The GBPCHF cross pair failed to consistently break the pivotal 1.20. After months-long consolidating just below the level, it gave it a try at the end of last month.
However, it keeps a close eye on it and, judging by the price action, it looks poised to try again. This is especially important because this week, the Bank of England (BOE) is set to deliver its monetary policy outlook and decision.
As usual, the NFP week is filled with PMIs data from all over the world. If the Eurozone or the American PMIs both beat expectations, the Swiss PMI did not.
Not only that it did not meet expectations, but it came out below the 50 level. In other words, it signals still a contractionary sector – 49.2 on expected 50.0.
In contrast, the final services PMI in the United Kingdom came in at a strong 56.5. As the United Kingdom is a service-based economy, it shows a strong comeback in the makings.
But, despite weaker than expected data out of Switzerland and stronger one out of the United Kingdom, the GBPCHF cross fails to catch a bid tone. Technical levels still matter, as well as the CHF safe-haven nature.

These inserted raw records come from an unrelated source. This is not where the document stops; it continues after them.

DFT results

Ru4 cluster on defective freestanding 1L-MoS₂, with 1 of every 16 top-face S atoms missing, most stable flat-lying geometry | r²SCAN+rVV10 | min. d(Ru–Ru), intracluster: 2.40 Å | minimum distance to surface S atoms: 2.16 Å | net atomic charge summed over the cluster, Bader method: 0.74 e | Hirshfeld net spin population N↑ − N↓ of the cluster: 3.6 Bohr magnetons | binding energy of the cluster to the surface, relative to the free cluster in the same frozen geometry (positive if bound): 8.12 eV
+2 charged peroxide defect (self-trapped holes) in amorphous In₂O₃, on atoms within a few Å of an O site at the VBM, initial O–In bond lengths 2.05, 2.07 and 2.08 Å | HSE06 (remark: a learned potential made the glass; not checked against measurements, and a related check on crystals missed; one site in one model; includes a lasting rearrangement of the glass) | transition level (2+/0) below Ec: 1.09 eV | transition level (2+/0) above Ev: 0.95 eV
low-density a-InGaZnO₄ (ρ = 5.24 g/cm³), O atom (bonded to 1 In and 2 Ga at 1.84 to 2.11 Å) (the lower in coupling of 2 such), defect-free, melt-quenched sample 1 | HSE06 on r²SCAN geometries (remark: such values missed their lab check; a learned potential made the glass) | C_Q (e²qQ/h) of ¹⁷O: -5.14 MHz
beta-silicon nitride [P6₃/m], V_Si-C_Si, charge -4, C1 symmetry, atom: the defect's C, with 3 N as neighbours | r2SCAN (remark: the structure may be metastable in r2SCAN; further local modes may be missing) | highest single-atom vibrational wavenumber with all other atoms frozen: 1291 cm-1 | single-atom vibrational frequency along the axis of intermediate stiffness with all other atoms frozen: 719 cm-1 | single-atom vibrational frequency in the softest direction with all other atoms frozen: 604 cm-1
hydroxylated β-Ga₂O₃(010) surface (initially 5.8 terminal OH nm⁻² and 5.8 bridging OH nm⁻²) at an adsorbed HF coverage of 4.4 nm⁻², removal of one surface atom as H2O(g), cell area 1.37 nm² | RPBE//r²SCAN+rVV10 (remark: not checked against measurements; an upper bound) | removal energy of the most easily removed site found, with surface species providing any ligands: 0.57 eV
gaseous SiHEt, name: ethylhydridosilicon | binary-encounter-Bethe (BEB) theory on Hartree-Fock orbitals with an ωB97M-V threshold (remark: not checked against measurements) | total electron impact ionisation cross-section at 10 eV: 0.469 Å² | total electron impact ionisation cross-section at 12 eV: 1.13 Å² | total electron impact ionisation cross-section at 15 eV: 2.28 Å² | total electron impact ionisation cross-section at 20 eV: 4.49 Å² | total electron impact ionisation cross-section at 30 eV: 7.47 Å² | total electron impact ionisation cross-section at 50 eV: 9.54 Å²
clean germanium (001) surface with a 2×1 reconstruction, reaction Ge2H6(g) → GeH3* + GeH3* (dissociative adsorption; the two halves go to facing atoms of two dimer rows) at whichever two nearby dimer atoms give the lowest path (bare Ge and bare Ge), surface supercell of 2.56 nm² | transition-state theory on r²SCAN+rVV10 (remark: this method missed its lab check on barriers) | log rate (base 10, s⁻¹ per free site) with the gas at 1 Torr as the initial state, at 300 °C: 1.1 | log rate (base 10, s⁻¹ per free site) with the gas at 1 Torr as the initial state, at 400 °C: 1.2 | log rate (base 10, s⁻¹ per free site) with the gas at 1 Torr as the initial state, at 500 °C: 1.2 | log₁₀ of the first-order rate constant for reaction from the adsorbed state, in s⁻¹, at 300 °C: 7.1 | log₁₀ of the first-order rate constant for reaction from the adsorbed state, in s⁻¹, at 400 °C: 7.9 | log₁₀ of the first-order rate constant for reaction from the adsorbed state, in s⁻¹, at 500 °C: 8.4
nitrogen-deficient layered hexagonal Al₀.₇₅Sc₀.₂₅N (no buckling allowed) with Mg at a cation fraction of 12.5% compensated by vacancies at 4.17% of the nitrogen positions, relaxed lattice parameters and positions (zero stress), one Al₃₀Sc₁₂Mg₆N₄₆ SQS, no configurational averaging | r2SCAN (remark: not checked against measurements) | energy above the wurtzite phase: 53.9 meV per formula unit
rutile germanium dioxide, Si_Ge, direction-averaged value for charge-neutral defects | r²SCAN + T-matrix and Boltzmann transport (remark: this method missed its lab check) | κL at 300 K with 1 × 10¹⁷ defects/cm³: 53.5 W m-1 K-1 | lattice component of the thermal conductivity at 300 K with 1 × 10¹⁸ defects per cm³: 53.5 W m-1 K-1 | 300 K lattice thermal conductivity at a defect density of 1E19 cm-3: 53.1 W m-1 K-1 | κ_latt(300 K) at a defect concentration of 1×10²⁰ cm⁻³: 49.6 W m-1 K-1 | lattice thermal conductivity at 300 K for a defect concentration of 1 × 10²¹ cm⁻³: 35.2 W m-1 K-1
BF₃ on the fully Si–H terminated Si(110) surface, not dissociated, surface concentration 0.80E14 cm-2 | rev-vdW-DF2//r²SCAN+rVV10 (remark: not checked against measurements) | adsorption energy (negative if bound): -0.16 eV
bare W(110), reaction Hf(NMe2)4 → C8H23HfN4* + H* (by C-H scission; Hf(NMe2)4 = tetrakis(dimethylamido)hafnium) at a full inhibitor layer of methanethiol (bound by MeSH → CH3S* + ½ H2; 8.1 per nm²), 1.48 nm² cell, gas at 10 Pa | transition-state theory on rev-vdW-DF2//r²SCAN+rVV10 (remark: not checked against measurements; a product has no bond to the surface, and might desorb; with estimated vibrations) | log10(k_rev/s⁻¹) at 250 °C: -2.9
aqueous [Ag(C2H4NO2)(H2O)2], T-shaped, singlet, ligand bound by 1 amine N; ligand, in any protonation state: glycinate | B3LYP-D4/C-PCM with 12 explicit outer waters | mean length of the Ag–N bonds to the ligand's amine donors: 2.173 Å | mean Ag–O(water) bond distance: 2.465 Å | number of solute–outer water hydrogen bonds with the solute as donor: 4 | number of hydrogen bonds donated to the solute by outer-shell water molecules: 6
gaseous AlMe(NH2), name: amido(methyl)aluminium | ωB97M-V//ωB97X-D3(BJ) | energy of the relaxed cation relative to the cation at the neutral geometry: -0.92 eV | energy change of the anion on relaxation from the neutral geometry: -0.26 eV
ZnO (wurtzite), Li content 8.33% and Ga content 8.33% of cation sites, stress-free, Zn₄₀Li₄Ga₄O₄₈ SQS supercell, one configuration, monodomain | PBEsol (remark: the same calculation in r2SCAN+rVV10 missed its lab check) | piezoelectric coefficient d33: 12.6 pm/V | piezoelectric coefficient d31: -6.1 pm/V | piezoelectric coefficient d15: -13.0 pm/V | d33,f of a substrate-clamped film along the c axis: 6.44 pm/V
amorphous carbon-doped silicon oxide (SiCOH) with a methyl/Si molar ratio of unity (represented by Si₂₂C₂₂O₃₃H₆₆), reaction Si-CH3 + HCl → Si-Cl + CH4 of one molecule with one Si-CH3 bond, at one 1.85 Å bond picked for a low product, with the attacked Si bonded to 2 O and 2 C, and the leaving C to 3 H and 1 Si at angles of 110°, 111° and 112° to the bond, before the molecule comes | r²SCAN+rVV10 (remark: the glass is a bond-switching model) | partial charge of the attacked silicon from Bader analysis: 3.05 e | partial charge (Bader) on the leaving C: -0.74 e
gaseous WCl5(NHMe), name: pentachloro(methylamido)tungsten | PBE0-D3(BJ)//ωB97X-D3(BJ) (remark: not checked against measurements) | ionisation energy (vertical): 9.71 eV | VEA: 3.39 eV | adiabatic EA: 3.63 eV | anion vertical detachment energy: 3.79 eV
gas-phase reaction BiH2(NiPr2) → BiH3 + iPrN=CMe2 | PBE0-D3(BJ) | absolute value of the TS imaginary frequency: 988 cm-1 | RTS(C-H) for bond breaking: 1.824 Å | RTS(Bi-N) for bond breaking: 2.363 Å | internuclear distance of the partially formed Bi-H bond in the activated complex: 2.096 Å
alpha-quartz SiO2 [P3221], Pb on Si's site | DD-RSH-CAM (remark: a further charge may be stable) | lower end of the stable charge-state range: -2 e
free-standing (001) slab of nonpolar orthorhombic (Pbcn) ZrO₂ with 5 cation layers, clean slab, indexed to a 5.0 × 5.6 × 5.2 Å bulk cell | one-shot HSE06 on r²SCAN+rVV10 orbitals and geometries (remark: not checked against measurements) | parent bulk phase energy with the monoclinic (P21/c) bulk set to zero: 108.6 meV per cation
reaction of gaseous Ti(C₆H₆)₂ with 4 SiHCl₃(g) to give solid TiSi₂, 2 C₆H₆(g), 2 SiCl₄(g) and 4 HCl(g) | optB88-vdW//rev-vdW-DF2 (remark: this method missed its lab check, putting depositions too far uphill) | electronic contribution to the reaction energy: 1.82 eV | reaction free energy at 200 °C with each gas at 1 bar: 0.11 eV | reaction free energy at 300 °C with each gas at 1 bar: -0.24 eV | reaction free energy at 400 °C with each gas at 1 bar: -0.58 eV
amorphous Ga-Zn-O with Ga:Zn = 5:1, H atom (neighbours Ga at 1.62 Å (which has 3 O), Zn at 1.79 Å (3 O); nearest O at 2.58 and 2.61 Å) at an O vacancy holding one H (charge 0; as H on metal; the missing O was bonded to 2 Ga and 1 Zn; nearest metals Ga at 1.8 Å, Ga at 2.0 Å, Zn at 2.4 Å, Ga at 3.1 Å and Ga at 3.1 Å) | LAK on r²SCAN geometries (remark: a learned potential made the glass; this form is never the stable one in HSE06) | s contribution to the local spin moment in the PAW sphere: 0.002 electrons
amorphous indium gallium zinc oxide with an atomic ratio of In:Ga:Zn = 5:1:3, O atom (bonded to 3 In at 2.11 to 2.31 Å), defect-free, melt-quenched sample 1 | LAK on r²SCAN geometries (remark: such values missed their lab check; a learned potential made the glass) | C_Q (e²qQ/h) of ¹⁷O: -2.72 MHz
amorphous In-Ga-Zn oxide (In:Ga:Zn = 5:1:6), In atom (bonded to 6 O at 2.09 to 2.44 Å), defect-free, quenched sample 3 | r2SCAN (remark: such values missed their lab check, which had only other elements; a learned potential made the glass; the sign means little, as η is near 1) | QCC C_Q for In-115: 267 MHz | EFG asymmetry parameter η: 0.96
an isolated pair of neutral Ne and Si atoms, lowest electronic state found, relative to the separate atoms | scalar-relativistic LDA (remark: not checked against measurements) | potential energy of interaction with the atoms 0.8 Å apart: 84.48 eV | potential energy of interaction with the atoms 0.9 Å apart: 49.21 eV | potential energy of interaction with the atoms 1 Å apart: 29.19 eV | potential energy of interaction with the atoms 1.1 Å apart: 17.69 eV | potential energy of interaction with the atoms 1.2 Å apart: 10.96 eV | potential energy of interaction with the atoms 1.3 Å apart: 6.945 eV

The technical picture for the cross remains unchanged. After a strong rejection at the lows in March, the cross met 1.20, and all bullish activity stopped.

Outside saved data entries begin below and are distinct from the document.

DFT results

Calculations on CH4N2S (space group P-42_1m, No. 113) with HSE06+D3 yield a mean electron effective mass of 1.65 electron masses.
Calculations on VZr3C2P2 (space group P-3m1, No. 164) with PET-MAD-S 1.6 (machine-learned potential) yield a formation energy of -1.12 eV per atom.
With DFT (r2SCAN), we obtain for GeO (space group Cmce, No. 64) a density of 4.781 g/cm³, a mean distance to the nearest neighbour of 1.930 Å, a lattice constant a of 4.482 Å, a lattice constant b of 4.802 Å, a lattice constant c of 11.44 Å and a mean distance from the Ge site to its 4 nearest neighbours of 2.152 Å.
With DFT (r2SCAN), we obtain for SbInO3 (space group Pnma, No. 62) (+1.2% shear strain between [010] and [001]) an energy relative to the unstrained cell of 0.497 meV/atom and a shear stress of 0.979 GPa.
With rVV10, we obtain for CS2 (space group Cmce) (at 4 GPa) (remark: doubtful) a mean electron effective mass of 0.54 electron masses.
With DFT (LDA), we obtain for SnF4 (space group C2/c) a mean electron effective mass of 0.50 electron masses.
With HSE06+D3, we obtain for SnHf2Se6 (space group R-3, No. 148) a density of 6.663 g/cm³, a mean distance to the nearest neighbour of 2.674 Å, a lattice constant a of 6.531 Å, a lattice constant c of 19.22 Å and a mean distance from the Sn site to its 6 nearest neighbours of 2.701 Å.
Calculations on Ti2AlC MAX phase (space group P63/mmc) (+3% biaxial strain in the (10-10) plane) with hybrid DFT (HSE06) yield a volume of 14.4 Å³ per atom.
Calculations on BiAuF6 (space group Fm-3m, No. 225) with DFT (LDA) yield a lowest optical phonon at the zone centre (negative if imaginary) of -46.27 cm⁻¹.
Calculations on C18H10F3NO6S4 (space group P-1, No. 2) (at 2 GPa) with PET-OMat-S+D3(BJ) (machine-learned potential) yield a volume of 10.4 Å³ per atom. Experiment gives C18H10F3NO6S4 (P-1) at ambient pressure a volume of 11.74 Å³/atom (300 K, diffraction).
Calculations on Bi2MgLa (space group I4/mmm, No. 139) with DFT (PBEsol) yield a lowest optical phonon at the zone centre (negative if imaginary) of 48.40 cm⁻¹.
Calculations on SnGeS2Se2 (space group Cm, No. 8) (-1% biaxial strain in the (100) plane) with HSE06+D3 yield a volume of 22.9 Å³ per atom.
Calculations on BiRuBa2O6 (space group Fm-3m, No. 225) with MACE-MPA-0 (machine-learned potential) (remark: not the ground state; without LO-TO splitting) yield a highest zone-center phonon frequency of 631 cm⁻¹.
With hybrid DFT (HSE06), we obtain for CsLaSeTe (space group R3m, No. 160) a volume of 39.8 Å³ per atom.
With RPA@r2SCAN, we obtain for LaFCl2 (space group R3m, No. 160) a formation energy of -3.22 eV per atom.
With HISS, we obtain for HfZrSe2Te2 (space group P2/m, No. 10) (-1.5% uniaxial strain along [100]) a computed band gap of 0.27 eV.
Calculations on Ti4MoPt3 (space group P4/mmm) with PET-OMat-S (machine-learned potential) yield a formation energy of -0.72 eV per atom.
With DFT (r2SCAN), we obtain for Ga4In3PtSr2 (space group P-4m2, No. 115) a formation energy of -0.50 eV per atom.
With WC, we obtain for MgZnGa (space group I4mm) (remark: doubtful) a mean Fermi velocity of 11.73 10⁵ m/s.
With PET-OMat-S (machine-learned potential), we obtain for fct PtFe a volume of 13.0 Å³ per atom. Experimentally, it has a volume of 13.80 Å³/atom (diffraction).
With DD-r2SCANH, we obtain for AlNi2Hf2As (space group I-42d, No. 122) (+2% uniaxial strain along [001], other dimensions held) a computed smallest direct gap of 0.825 eV.
Calculations on ZrCu4Al8 (space group I4/mmm) with PET-OMat-S (machine-learned potential) yield a volume of 14.8 Å³ per atom.
With MACE-MPA-0 (machine-learned potential), we obtain for Cs2H4AsPO8 (space group C2, No. 5) a formation energy of -1.78 eV per atom.
Calculations on Ba2PtCuSb2 (space group P-6m2) with MACE-MPA-0 (machine-learned potential) yield a shear modulus (Hill average) of 26.00 GPa, a Young's modulus (Hill average) of 66.32 GPa, an elastic constant C11 of 103.8 GPa, an elastic constant C12 of 52.49 GPa, an elastic constant C13 of 24.56 GPa and an elastic constant C33 of 60.41 GPa.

However, it keeps building energy to pop higher, and the aim here is to catch the upcoming bullish trend. To do that, a trader must wait for the price to break first, and then jump on the long side.
As such, the trading plan requires the price to move back above the 1.20 and make a new marginal higher high. Effectively, it means placing a pending buy stop order at 1.2050. Or simply wait for the price to reach that level and go long at the market. Next, place a stop-loss order two hundred pips below so to avoid a new slip back below the 1.20. Finally, target 1:3 risk-reward ratio as the measured move for the potential continuation pattern is more than enough to deliver such return.